_ASSIGNED TASK_
This exercise calls for an exact copy of the listing below.

_PROVIDED DATA_
○ ○ ○ ○

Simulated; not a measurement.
{"formula": "TbVO4", "space_group": "I4_1/amd", "property": "electric field gradients and quadrupole couplings", "method": {"name": "r²SCAN", "program": "our DFT code", "known_error": "In our tests on 74 crystals, 83 quadrupole couplings of various elements lay typically 10% from the measured ones, and within 25% four times in five, though small ones can be far off."}, "notes": ["The gradients are for atoms at rest. Vzz is the tensor's principal value of largest size. A coupling is the size of eQVzz/h, for the isotope's tabulated quadrupole moment Q (Stone, IAEA, INDC(NDS)-0833, 2021).", "Any hyperfine field from the 4f moments of Tb is left out.", "The remaining notes are on the crystal's structure and ground state.", "Tb is calculated as trivalent, with its 4f electrons held in the core, so their moment and levels are left out. Its PAW file is pslibrary's, regenerated with an added f projector that was set by agreement with VASP.", "Tb's filled 4f level can really lie above the anions' bands, and narrow the gap greatly.", "The gap in r²SCAN is usually too narrow, unless a real 4f level lies inside it."], "values": {"sites": {"Tb": {"Vzz_1e21_V_per_m2": null}, "V": {"Vzz_1e21_V_per_m2": -4.16, "asymmetry": 0.0, "Vzz_axis": "along c", "isotope": "51V", "quadrupole_coupling_size_MHz": 5.23, "highest_NQR_line_MHz": 1.12}, "O": {"Vzz_1e21_V_per_m2": 1.94, "asymmetry": 0.69, "isotope": "17O", "quadrupole_coupling_size_MHz": 1.2, "highest_NQR_line_MHz": 0.334}}}, "structure": {"origin_choice": 2, "cell": {"a": 7.157, "c": 6.291}, "sites": [["Tb", "4a", 0, 0.75, 0.125], ["V", "4b", 0, 0.25, 0.375], ["O", "16h", 0, 0.0667, 0.2015]], "relaxed_in": "r²SCAN", "starting_structure": "a measured one from the Crystallography Open Database"}, "ground_state": {"method": "r²SCAN", "program": "our DFT code", "energy_above_hull_meV_per_atom": 0, "magnetic_order_without_4f_moments": "none"}, "notes_on_the_results": {"notes": ["In 10²¹ V/m², Vzz comes out as +7.28 (asymmetry 0.00) at Tb. That isn't given as a value, since the 4f electrons are frozen as a round shell, which leaves out their own gradient.", "By Löwdin's projections, V's d orbitals hold 3.27 electrons, and dxy + dx²−y² − (dxz + dyz)/2 − dz² is −0.01, with z along the axis of Vzz. These counts move charge from anions to cations, so they compare only between sites with like neighbours, and to about 0.03 electron. A positive imbalance makes Vzz more positive, but uneven p orbitals, which aren't counted, often outweigh it.", "The remaining notes are on the crystal's structure and ground state.", "An estimate puts this formula's other structure higher. It rests on a stored DFT result in our DFT code's r²SCAN+rVV10, shifted by a fit to the scale of our DFT code's r²SCAN. Only the shift depends on a structure that a learned potential relaxed."]}, "run_times": {"this_property": ["Our DFT code, r²SCAN single point with electric field gradients (12 atoms, 256 k-points): 6 s on 4 vCPUs (AMD EPYC).", "Our DFT code, r²SCAN single point (12 atoms, 256 k-points): 13 s on 4 vCPUs (AMD EPYC).", "Together these used 76 vCPU-seconds."]}}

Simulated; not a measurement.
{"formula": "Ba3SnO", "space_group": "Imma", "property": "Mössbauer parameters", "of": {"nucleus": "119Sn"}, "method": {"name": "r²SCAN+rVV10", "program": "dft", "known_error": "In our tests its isomer shifts missed 27 measured ones by 0.12 mm/s on average, and its splittings were typically a quarter off, and too large for tin(II)."}, "notes": ["The parameters are for atoms at rest. Velocities are for the γ ray of 23.87 keV. The splitting has the sign of eQVzz, for the excited level's tabulated quadrupole moment Q of −132 mb (Stone, IAEA, INDC(NDS)-0833, 2021).", "The isomer shift is against CaSnO₃ or SnO₂, from the density at the nucleus by a straight line that is fitted to the measured shifts of 27 sites. How well it ranks similar crystals hasn't been tested.", "Spin–orbit coupling is left out, which can move the gradients at and beside Sn. In our tests it moved some heavy elements' by next to nothing, and Bi's in Bi₂Se₃ by over half.", "Where the asymmetry is near 1, the signs and Vzz's axis say little."], "caution": "The crystal's structure or ground state is in some doubt; see the notes after the results.", "values": {"sites": {"Sn": {"isomer_shift_mm_per_s": 1.83, "quadrupole_splitting_mm_per_s": -0.01, "Vzz_1e21_V_per_m2": 0.135, "asymmetry": 0.93, "Vzz_axis": "along b"}}}, "structure": {"cell": {"a": 7.687, "b": 10.868, "c": 7.695}, "sites": [["Ba", "4e", 0, 0.25, 0.0229], ["Ba", "8g", 0.25, 0.5115, 0.25], ["Sn", "4e", 0, 0.25, 0.5002], ["O", "4a", 0, 0, 0]], "relaxed_in": "r²SCAN+rVV10", "starting_structure": "a calculated one from the Alexandria database"}, "ground_state": {"method": "r²SCAN+rVV10", "program": "dft", "energy_above_hull_meV_per_atom": 0, "magnetic_order": "none"}, "notes_on_the_results": {"notes": ["By Löwdin's projections, Sn's valence shell holds 1.38 s and 3.19 p electrons, of which the p orbital along the axis of Vzz holds 1.06 electrons, and the two across it 1.06 each on average. These counts move charge from anions to cations, so they compare only between sites with like neighbours, and to about 0.03 electron. In our tests an imbalance of under 0.2 electron followed the gradient poorly. In a few test crystals an s electron was worth about +3.6 mm/s of shift, and a p electron −0.4.", "The remaining notes are on the crystal's structure and ground state.", "The ground state's bands, in r²SCAN+rVV10, touch or overlap only slightly, and that functional can close a real gap."]}, "run_times": {"this_property": ["r²SCAN+rVV10 single point with electric field gradients, 2 runs (10 atoms): 14 s (576 k-points) and 20 s (11×11×11 k-mesh) on 16 vCPUs (AMD EPYC).", "r²SCAN+rVV10 single point (10 atoms, 300 k-points): 11 s on 16 vCPUs (AMD EPYC).", "Together these used 12 vCPU-minutes."]}}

○ ○ ○ ○

_TASK RESULT_
Simulated; not a measurement.
{"formula": "TbVO4", "space_group": "I4_1/amd", "property": "electric field gradients and quadrupole couplings", "method": {"name": "r²SCAN", "program": "our DFT code", "known_error": "In our tests on 74 crystals, 83 quadrupole couplings of various elements lay typically 10% from the measured ones, and within 25% four times in five, though small ones can be far off."}, "notes": ["The gradients are for atoms at rest. Vzz is the tensor's principal value of largest size. A coupling is the size of eQVzz/h, for the isotope's tabulated quadrupole moment Q (Stone, IAEA, INDC(NDS)-0833, 2021).", "Any hyperfine field from the 4f moments of Tb is left out.", "The remaining notes are on the crystal's structure and ground state.", "Tb is calculated as trivalent, with its 4f electrons held in the core, so their moment and levels are left out. Its PAW file is pslibrary's, regenerated with an added f projector that was set by agreement with VASP.", "Tb's filled 4f level can really lie above the anions' bands, and narrow the gap greatly.", "The gap in r²SCAN is usually too narrow, unless a real 4f level lies inside it."], "values": {"sites": {"Tb": {"Vzz_1e21_V_per_m2": null}, "V": {"Vzz_1e21_V_per_m2": -4.16, "asymmetry": 0.0, "Vzz_axis": "along c", "isotope": "51V", "quadrupole_coupling_size_MHz": 5.23, "highest_NQR_line_MHz": 1.12}, "O": {"Vzz_1e21_V_per_m2": 1.94, "asymmetry": 0.69, "isotope": "17O", "quadrupole_coupling_size_MHz": 1.2, "highest_NQR_line_MHz": 0.334}}}, "structure": {"origin_choice": 2, "cell": {"a": 7.157, "c": 6.291}, "sites": [["Tb", "4a", 0, 0.75, 0.125], ["V", "4b", 0, 0.25, 0.375], ["O", "16h", 0, 0.0667, 0.2015]], "relaxed_in": "r²SCAN", "starting_structure": "a measured one from the Crystallography Open Database"}, "ground_state": {"method": "r²SCAN", "program": "our DFT code", "energy_above_hull_meV_per_atom": 0, "magnetic_order_without_4f_moments": "none"}, "notes_on_the_results": {"notes": ["In 10²¹ V/m², Vzz comes out as +7.28 (asymmetry 0.00) at Tb. That isn't given as a value, since the 4f electrons are frozen as a round shell, which leaves out their own gradient.", "By Löwdin's projections, V's d orbitals hold 3.27 electrons, and dxy + dx²−y² − (dxz + dyz)/2 − dz² is −0.01, with z along the axis of Vzz. These counts move charge from anions to cations, so they compare only between sites with like neighbours, and to about 0.03 electron. A positive imbalance makes Vzz more positive, but uneven p orbitals, which aren't counted, often outweigh it.", "The remaining notes are on the crystal's structure and ground state.", "An estimate puts this formula's other structure higher. It rests on a stored DFT result in our DFT code's r²SCAN+rVV10, shifted by a fit to the scale of our DFT code's r²SCAN. Only the shift depends on a structure that a learned potential relaxed."]}, "run_times": {"this_property": ["Our DFT code, r²SCAN single point with electric field gradients (12 atoms, 256 k-points): 6 s on 4 vCPUs (AMD EPYC).", "Our DFT code, r²SCAN single point (12 atoms, 256 k-points): 13 s on 4 vCPUs (AMD EPYC).", "Together these used 76 vCPU-seconds."]}}

Simulated; not a measurement.
{"formula": "Ba3SnO", "space_group": "Imma", "property": "Mössbauer parameters", "of": {"nucleus": "119Sn"}, "method": {"name": "r²SCAN+rVV10", "program": "dft", "known_error": "In our tests its isomer shifts missed 27 measured ones by 0.12 mm/s on average, and its splittings were typically a quarter off, and too large for tin(II)."}, "notes": ["The parameters are for atoms at rest. Velocities are for the γ ray of 23.87 keV. The splitting has the sign of eQVzz, for the excited level's tabulated quadrupole moment Q of −132 mb (Stone, IAEA, INDC(NDS)-0833, 2021).", "The isomer shift is against CaSnO₃ or SnO₂, from the density at the nucleus by a straight line that is fitted to the measured shifts of 27 sites. How well it ranks similar crystals hasn't been tested.", "Spin–orbit coupling is left out, which can move the gradients at and beside Sn. In our tests it moved some heavy elements' by next to nothing, and Bi's in Bi₂Se₃ by over half.", "Where the asymmetry is near 1, the signs and Vzz's axis say little."], "caution": "The crystal's structure or ground state is in some doubt; see the notes after the results.", "values": {"sites": {"Sn": {"isomer_shift_mm_per_s": 1.83, "quadrupole_splitting_mm_per_s": -0.01, "Vzz_1e21_V_per_m2": 0.135, "asymmetry": 0.93, "Vzz_axis": "along b"}}}, "structure": {"cell": {"a": 7.687, "b": 10.868, "c": 7.695}, "sites": [["Ba", "4e", 0, 0.25, 0.0229], ["Ba", "8g", 0.25, 0.5115, 0.25], ["Sn", "4e", 0, 0.25, 0.5002], ["O", "4a", 0, 0, 0]], "relaxed_in": "r²SCAN+rVV10", "starting_structure": "a calculated one from the Alexandria database"}, "ground_state": {"method": "r²SCAN+rVV10", "program": "dft", "energy_above_hull_meV_per_atom": 0, "magnetic_order": "none"}, "notes_on_the_results": {"notes": ["By Löwdin's projections, Sn's valence shell holds 1.38 s and 3.19 p electrons, of which the p orbital along the axis of Vzz holds 1.06 electrons, and the two across it 1.06 each on average. These counts move charge from anions to cations, so they compare only between sites with like neighbours, and to about 0.03 electron. In our tests an imbalance of under 0.2 electron followed the gradient poorly. In a few test crystals an s electron was worth about +3.6 mm/s of shift, and a p electron −0.4.", "The remaining notes are on the crystal's structure and ground state.", "The ground state's bands, in r²SCAN+rVV10, touch or overlap only slightly, and that functional can close a real gap."]}, "run_times": {"this_property": ["r²SCAN+rVV10 single point with electric field gradients, 2 runs (10 atoms): 14 s (576 k-points) and 20 s (11×11×11 k-mesh) on 16 vCPUs (AMD EPYC).", "r²SCAN+rVV10 single point (10 atoms, 300 k-points): 11 s on 16 vCPUs (AMD EPYC).", "Together these used 12 vCPU-minutes."]}}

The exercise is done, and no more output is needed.